WHAT THIS TASK INVOLVES:
Search the data below, and report every line in which "biaxially" occurs.

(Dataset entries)
---

{"compound": "Ge7Si3", "space_group": "R3m, no. 160", "method": "Tersoff (force field)", "volume [Å³ per atom]": 21.8}
{"compound": "W2Co3Si", "space_group": "P63/mmc", "method": "GGA-PBE", "volume [Å³ per atom]": 12.1}
{"compound": "WMoS2Se2", "space_group": "P-6m2", "system": "-1.5% biaxial strain in the (0001) plane", "method": "PBE+D3(BJ)", "volume [Å³ per atom]": 18.1}
{"compound": "lanarkite (Pb2SO5)", "system": "(001) plane strained biaxially by +2%", "method": "PET-OMAD-S (machine-learned potential)", "volume [Å³ per atom]": 15.9, "experimental value": "unstrained Pb2SO5 (C2/m): volume = 15.39 Å³/atom (diffraction)"}
{"compound": "α-Sn", "space_group": "Fd-3m, no. 227", "method": "GGA-PBEsol", "volume [Å³ per atom]": 34.8, "experimental value": "volume = 34.19 Å³/atom (diffraction)"}
{"compound": "Zn4SSeTe2", "space_group": "P-42m, no. 111", "method": "PBEsol+D3", "volume [Å³ per atom]": 23.4}
{"compound": "VHfTa2Si2", "space_group": "Amm2, no. 38", "system": "at 6 GPa", "method": "r2SCAN meta-GGA", "volume [Å³ per atom]": 15.6}
{"compound": "ZnSiO3", "space_group": "Imm2, no. 44", "system": "-3% uniaxial deformation along [010]", "method": "PET-OMAD-S (machine-learned potential)", "volume [Å³ per atom]": 8.6, "experimental value": "unstrained ZnSiO3 (C2/c): volume = 11.05 Å³/atom (diffraction)"}
{"compound": "Ge2Si5", "space_group": "Cm, no. 8", "system": "at 3 GPa", "method": "Tersoff (force field)", "volume [Å³ per atom]": 20.1}
{"compound": "HfTaV4N6", "space_group": "P3m1, no. 156", "system": "(10-10) plane strained biaxially by -0.8%", "method": "SevenNet-0 (machine-learned potential)", "volume [Å³ per atom]": 9.6}
{"compound": "CoPdB", "space_group": "Ima2, no. 46", "method": "BLYP", "volume [Å³ per atom]": 11.2}
{"compound": "VHf2NbC4", "space_group": "Pmmm, no. 47", "method": "r2SCAN meta-GGA", "volume [Å³ per atom]": 11.3}
{"compound": "YZn2", "space_group": "Fd-3m, no. 227", "method": "r2SCAN meta-GGA", "volume [Å³ per atom]": 18.8}
{"compound": "Cu2O", "space_group": "Pn-3m, no. 224", "method": "GGA-PBE", "volume [Å³ per atom]": 13.6, "experimental value": "volume = 12.96 Å³/atom (diffraction)"}
{"compound": "Cd2SSe", "space_group": "P4/mmm, no. 123", "system": "-1.6% uniaxial deformation along [001]", "method": "PBEsol+SOC", "volume [Å³ per atom]": 20.8}
{"compound": "Fe3Co2Ni", "space_group": "Cmmm, no. 65", "method": "GGA-PBE", "volume [Å³ per atom]": 11.5}
{"compound": "Ga3AsSb2", "space_group": "I-4m2, no. 119", "method": "DFT-LDA", "volume [Å³ per atom]": 25.8}
{"compound": "Ga2Al3P3As2", "space_group": "Cm, no. 8", "system": "(100) plane strained biaxially by -1.5%", "method": "GGA-PBE", "volume [Å³ per atom]": 21.5}
{"compound": "MoAl2", "space_group": "I4/mmm, no. 139", "method": "GGA-PBE", "volume [Å³ per atom]": 15.5}
{"compound": "B2 PdMn", "space_group": "Pm-3m", "method": "r2SCAN meta-GGA", "remark": "not the ground state", "volume [Å³ per atom]": 15.0, "experimental value": "volume = 15.63 Å³/atom (diffraction)"}
{"compound": "TiMn2", "space_group": "P63/mmc", "method": "r2SCAN meta-GGA", "volume [Å³ per atom]": 12.4, "experimental value": "volume = 13.38 Å³/atom (diffraction)"}
{"compound": "Sc3InAlN5", "space_group": "R3m, no. 160", "method": "GGA-PBE", "volume [Å³ per atom]": 11.2}
{"compound": "In6GaAs7", "space_group": "R3m, no. 160", "system": "(0001) plane strained biaxially by +1%", "method": "GGA-PBE", "volume [Å³ per atom]": 29.2}
{"compound": "Hg2Mg3S4Se", "space_group": "R3m, no. 160", "system": "(0001) plane strained biaxially by -1%", "method": "GGA-PBEsol", "volume [Å³ per atom]": 24.1}
{"compound": "AuGaSeTe", "space_group": "I2_12_12_1, no. 24", "method": "r2SCAN meta-GGA", "volume [Å³ per atom]": 27.4}
{"compound": "BaSrZr2O6", "space_group": "P4/mmm, no. 123", "system": "-0.8% uniaxial deformation along [100]", "method": "rigid-ion Morse (force field)", "volume [Å³ per atom]": 14.5}
{"compound": "HfTiO4", "space_group": "P4/nbm", "system": "started as Pban", "method": "PW91", "volume [Å³ per atom]": 10.6}
{"compound": "ZnSc2O4", "space_group": "Fd-3m, no. 227", "method": "SevenNet-0 (machine-learned potential)", "volume [Å³ per atom]": 12.3}
{"compound": "InGaNSb", "space_group": "Pmc2_1, no. 26", "method": "DFT-LDA", "volume [Å³ per atom]": 20.7}
{"compound": "TiTa", "space_group": "Cmmm", "method": "r2SCAN meta-GGA", "volume [Å³ per atom]": 17.5}
{"compound": "NbPO5", "space_group": "P4/nmm, no. 129", "system": "initial space group P4/n", "method": "GGA-PBEsol", "volume [Å³ per atom]": 12.1, "experimental value": "NbPO5 (P4/n): volume = 11.97 Å³/atom (diffraction)"}
{"compound": "IrO2", "space_group": "P42/mnm", "system": "+0.75% biaxial strain in the (001) plane", "method": "vdW-DF-C09", "volume [Å³ per atom]": 10.7, "experimental value": "unstrained IrO2 (P42/mnm): volume = 10.68 Å³/atom (diffraction)"}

Calculated properties

compound  system  theory  remark  result
amorphous Si4O5N2  one NH3 molecule  transition-state theory on r2SCAN+rVV10  not checked against measurements; a learned potential made the glass; may hold only below about 10^-3 Pa; uncertain by an order of magnitude or more; a real film may be far more permeable; in some cells a lower path may be missing, or one of the path's saddles is unconfirmed, so the barrier may be too low  base-10 logarithm of the dilute-gas permeability P in mol/(m s Pa) at 25 °C, median across 5 cells -33.5
Mo(110), with half a layer of O in threefold hollows (2×1), after adsorbing 3.6 Cl per nm²  reaction Cl(g) → Cl(surface), 1.12 nm² cell  r2SCAN+rVV10  this method missed its lab check; a rebuilt layer, which a real surface needn't reach  cumulative average reaction energy up to this coverage, starting from zero -3.99 eV
clean Ru(0001) surface  reaction HfCp(NMe2)3 → Hf(C5H5)(NMe2)2* + NMe2* (HfCp(NMe2)3 = (cyclopentadienyl)tris(dimethylamido)hafnium) at a full inhibitor layer of butylphosphonic acid (bound by BuPO3H2 → PC4H10O3* + ½ H2; 5.7 per nm²), A = 1.57 nm², P = 10 Pa  transition-state theory on rev-vdW-DF2//r2SCAN+rVV10  not checked against measurements; a surface atom is drawn up, over an unknown barrier; from a constrained structure, not a true saddle; the reference layer relaxed to a lower form; the top may be a constrained point on the way into the layer; with estimated vibrations  decadic logarithm of the rate coefficient in s⁻¹ for reaction out of the adsorbed state at 250 °C -53.7
the aqueous cleavage of the Si-O bond of Si(CH=CH2)(OH)2-OSiH3 (a cluster model of a low-k film or a silane's monolayer) by H3PO4  3 further explicit waters, etchant at 1 mol/L, an alternative to the lowest path found, associative path  ωB97M-V/C-PCM//B3LYP-D4  this method missed its lab check  ΔG‡ at 25 °C (maximum rise in G from the reactants or any prior minimum) 93.1 kJ mol⁻¹
H-covered RuAl(110) at a coverage of 4.0 H atoms/nm², starting from the clean surface  reaction H(g) → H(surface), cell area 1.00 nm²  r2SCAN+rVV10  this method missed its lab check; r2SCAN+rVV10's magnetism here may be an artefact  cumulative average reaction energy up to this coverage, starting from zero -3.15 eV
amorphous phase of In-Ga-Zn-O with 1:1:2 cation stoichiometry  O atom (bonded to 1 In, 1 Ga and 1 Zn at 1.82 to 2.10 Å), sample 2, generated by quenching, no defect introduced  r2SCAN with semicore states  such values missed their lab check; a learned potential made the glass  ¹⁷O quadrupolar coupling constant C_Q 4.74 MHz
β-Si3N4(0001) surface with 6.0 NH2 and 6.0 NH groups per nm²  etch step (*N)2(*NH)Si(NH2) + SF4(g) → (*N)2(*NH)SiF + SF3(NH2)(g) (SF4 replacing NH2), cell area 1.50 nm²  r2SCAN+rVV10  not checked against measurements  binding energy of the reactant on the surface before reaction (negative if bound) -0.67 eV; energy change of reaction, separated reactants to products after desorption -1.48 eV; reaction energy to the adsorbed products, referenced to the separated reactants, excluding desorption -2.27 eV; E_des of the gaseous product 0.78 eV
α-cristobalite SiO2(101) with 4.9 single silanols per nm²  etch step (*O)3Si(CF3) + HF(g) + H2O(g) → (*O)2SiF(CF3) + *OH + H2O(g) (HF breaking the Si-O back bond, with H2O as the proton's relay), 1.63 nm² cell  HSE06-D3(BJ)//r2SCAN+rVV10  not checked against measurements; the product is barely a minimum  E(adsorbed products) − E(separated reactants) 0.34 eV
CsCl-type NiAl(110) / B (6.9 atoms/nm²) / CsCl-type NiAl(110) stack  layers listed bottom to top, close-packed directions aligned  r2SCAN + Landauer transport  this method missed its lab check on sharp joins of pure metals; an idealized interface; a lower structure may exist  RA product 0.682 fΩ m²; mean electron reflectance 41.2 %; area-normalized Landauer conductance 0.6039 ×10¹⁵ S/m²
perovskite SrTiO3 with 4 Ti replaced by Zr in a supercell of 8 formula units  one quasi-random cell, stress-free, space group Cc  DD-PBE0 on r2SCAN+rVV10 geometries  not checked against measurements  computed E_g 4.36 eV
CH3N(CH)CH2CN(CH2)CH3 on Co(0001)  -  optB88-vdW//rev-vdW-DF2  the same calculation in rev-vdW-DF2 missed its lab check  formation energy referenced to gas-phase CH4, NH3 and H2 6.48 eV
TS3 (SiH(SiH3)2-GeH3 + HF, Si–Ge cleavage path, SiGe cluster model, aq.)  3 further explicit waters, etchant at 1 mol/L, associative path; at this point: H transfer  B3LYP-D4/C-PCM  -  Si-Ge bond distance (bond to the leaving group) 3.766 Å; magnitude of the imaginary vibrational frequency 354 cm^-1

---

TASK RESULT:
{"compound": "lanarkite (Pb2SO5)", "system": "(001) plane strained biaxially by +2%", "method": "PET-OMAD-S (machine-learned potential)", "volume [Å³ per atom]": 15.9, "experimental value": "unstrained Pb2SO5 (C2/m): volume = 15.39 Å³/atom (diffraction)"}
{"compound": "HfTaV4N6", "space_group": "P3m1, no. 156", "system": "(10-10) plane strained biaxially by -0.8%", "method": "SevenNet-0 (machine-learned potential)", "volume [Å³ per atom]": 9.6}
{"compound": "Ga2Al3P3As2", "space_group": "Cm, no. 8", "system": "(100) plane strained biaxially by -1.5%", "method": "GGA-PBE", "volume [Å³ per atom]": 21.5}
{"compound": "In6GaAs7", "space_group": "R3m, no. 160", "system": "(0001) plane strained biaxially by +1%", "method": "GGA-PBE", "volume [Å³ per atom]": 29.2}
{"compound": "Hg2Mg3S4Se", "space_group": "R3m, no. 160", "system": "(0001) plane strained biaxially by -1%", "method": "GGA-PBEsol", "volume [Å³ per atom]": 24.1}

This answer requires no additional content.